The name "mash" comes from the distillery metaphor—like grain that's been milled and steeped to extract fermentable sugars, mashed entities extract the essential structure and content from source data, readying the ingredients for further processing.
Current implementations: - Wikidata items (QID) - Wikidata properties (PID) - Wikidata EntitySchemas (EID) - Wikipedia templates
Future implementations: CSV files, JSON APIs, dataframes
Load Wikidata Items by QID
gkc mash qid <QID> [options]
Load one or more Wikidata items by QID and output them in various formats.
Arguments
qid: Positional argument for a single item ID (e.g.,Q42)--qid <QID>: Repeatable flag for multiple items (e.g.,--qid Q42 --qid Q5)--qid-list <file>: Path to file containing item IDs (one per line)
Output Options
-o, --output <file>: Write output to file instead of stdout--raw: Output raw JSON to stdout (default behavior when no transform specified)--summary: Output a summary of the item(s) with labels, descriptions, and statement count--transform <type>: Transform the outputshell: Strip all identifiers for new item creationqsv1: Convert to QuickStatements V1 formatgkc_entity_profile: Convert to GKC Entity Profile (not yet implemented)
Filtering Options
--include-properties <P1,P2,...>: Comma-separated list of properties to include--exclude-properties <P1,P2,...>: Comma-separated list of properties to exclude--exclude-qualifiers: Omit all qualifiers from output--exclude-references: Omit all references from output--no-entity-labels: Skip fetching entity labels for QuickStatements comments (faster)
Examples
Load a single item and display summary
gkc mash qid Q42 --summary
Output: JSON summary with labels, descriptions, and statement count
Load a single item (raw JSON)
gkc mash qid Q42 --raw
Output: Raw Wikidata JSON for item Q42
Load multiple items
# Using repeatable --qid flags
gkc mash qid --qid Q42 --qid Q5 --qid Q30
# Using a file list
echo "Q42
Q5
Q30" > items.txt
gkc mash qid --qid-list items.txt
Transform to shell for new item creation
gkc mash qid Q42 --transform shell -o new_item_template.json
Strips all identifiers (id, pageid, ns, title, statement IDs, hashes) to create a clean template for submitting as a new item.

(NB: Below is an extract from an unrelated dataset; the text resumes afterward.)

{"compound": "slab model of the orthorhombic Pca21 Hf0.5Zr0.5O2 (011) surface (free-standing, 8 cation layers)", "system": "polar axis: c, ordering: alternate Hf/Zr planes, positive-face adsorbate: F⁻, negative-face adsorbate: H⁺, coverage: 1 of each per 37 Å² cell", "method": "HSE06 on r2SCAN+rVV10 geometries", "remark": "not checked against measurements", "specific surface energy (mean of both faces, relative to the crystal and free HF at 0 K) [J/m²]": 0.95, "excess energy over the bulk monoclinic (P21/c) polymorph and free HF molecules at 0 K [meV per cation]": 344.7, "E(parent bulk) − E(monoclinic P21/c bulk) [meV per cation]": 66.5}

Transform to QuickStatements
# For editing existing item
gkc mash qid Q42 --transform qsv1
# Extract specific properties only
gkc mash qid Q42 --transform qsv1 --include-properties P31,P21,P569
Filter properties and save
gkc mash qid Q42 \
--exclude-properties P18,P373 \
--exclude-qualifiers \
--exclude-references \
-o filtered_item.json
Load Wikidata Properties by PID
gkc mash pid <PID> [options]
Load one or more Wikidata properties by PID and output them in various formats.
Arguments
pid: Positional argument for a single property ID (e.g.,P31)--pid <PID>: Repeatable flag for multiple properties (e.g.,--pid P31 --pid P279)--pid-list <file>: Path to file containing property IDs (one per line)
Output Options
-o, --output <file>: Write output to file instead of stdout--raw: Output raw JSON to stdout (default behavior)--summary: Output a summary of the property(ies) with labels, descriptions, and datatype--transform <type>: Transform the outputshell: Strip all identifiers for new property creationgkc_entity_profile: Convert to GKC Entity Profile (not yet implemented)
Examples
Load a single property and display summary
gkc mash pid P31 --summary
Output: JSON summary with labels, descriptions, datatype, and formatter URL
Load a single property (raw JSON)
gkc mash pid P31 --raw
Output: Raw Wikidata JSON for property P31
Load multiple properties
# Using repeatable --pid flags
gkc mash pid --pid P31 --pid P279 --pid P21
# Using a file list
echo "P31
P279
P21" > properties.txt
gkc mash pid --pid-list properties.txt
Transform to shell for new property creation
gkc mash pid P31 --transform shell -o new_property_template.json
Load Wikidata EntitySchemas by EID
gkc mash eid <EID> [options]
Load a Wikidata EntitySchema by EID and output it in various formats.
Arguments
eid: The EntitySchema ID (e.g.,E502)
Output Options
-o, --output <file>: Write output to file instead of stdout--raw: Output raw JSON to stdout (default behavior)--summary: Output a summary of the EntitySchema with labels and descriptions--transform <type>: Transform the outputshell: Strip all identifiers for new EntitySchema creationgkc_entity_profile: Convert to GKC Entity Profile
Examples
Load an EntitySchema and display summary
gkc mash eid E502 --summary
Output: JSON summary with labels, descriptions, and schema text length
Load an EntitySchema (raw JSON)
gkc mash eid E502 --raw
Output: Raw EntitySchema JSON including labels, descriptions, and ShEx schema text
Transform to GKC Entity Profile
gkc mash eid E502 --transform gkc_entity_profile -o tribe_profile.json
Converts the EntitySchema's ShEx specification into a GKC Entity Profile that can be used for data validation and transformation.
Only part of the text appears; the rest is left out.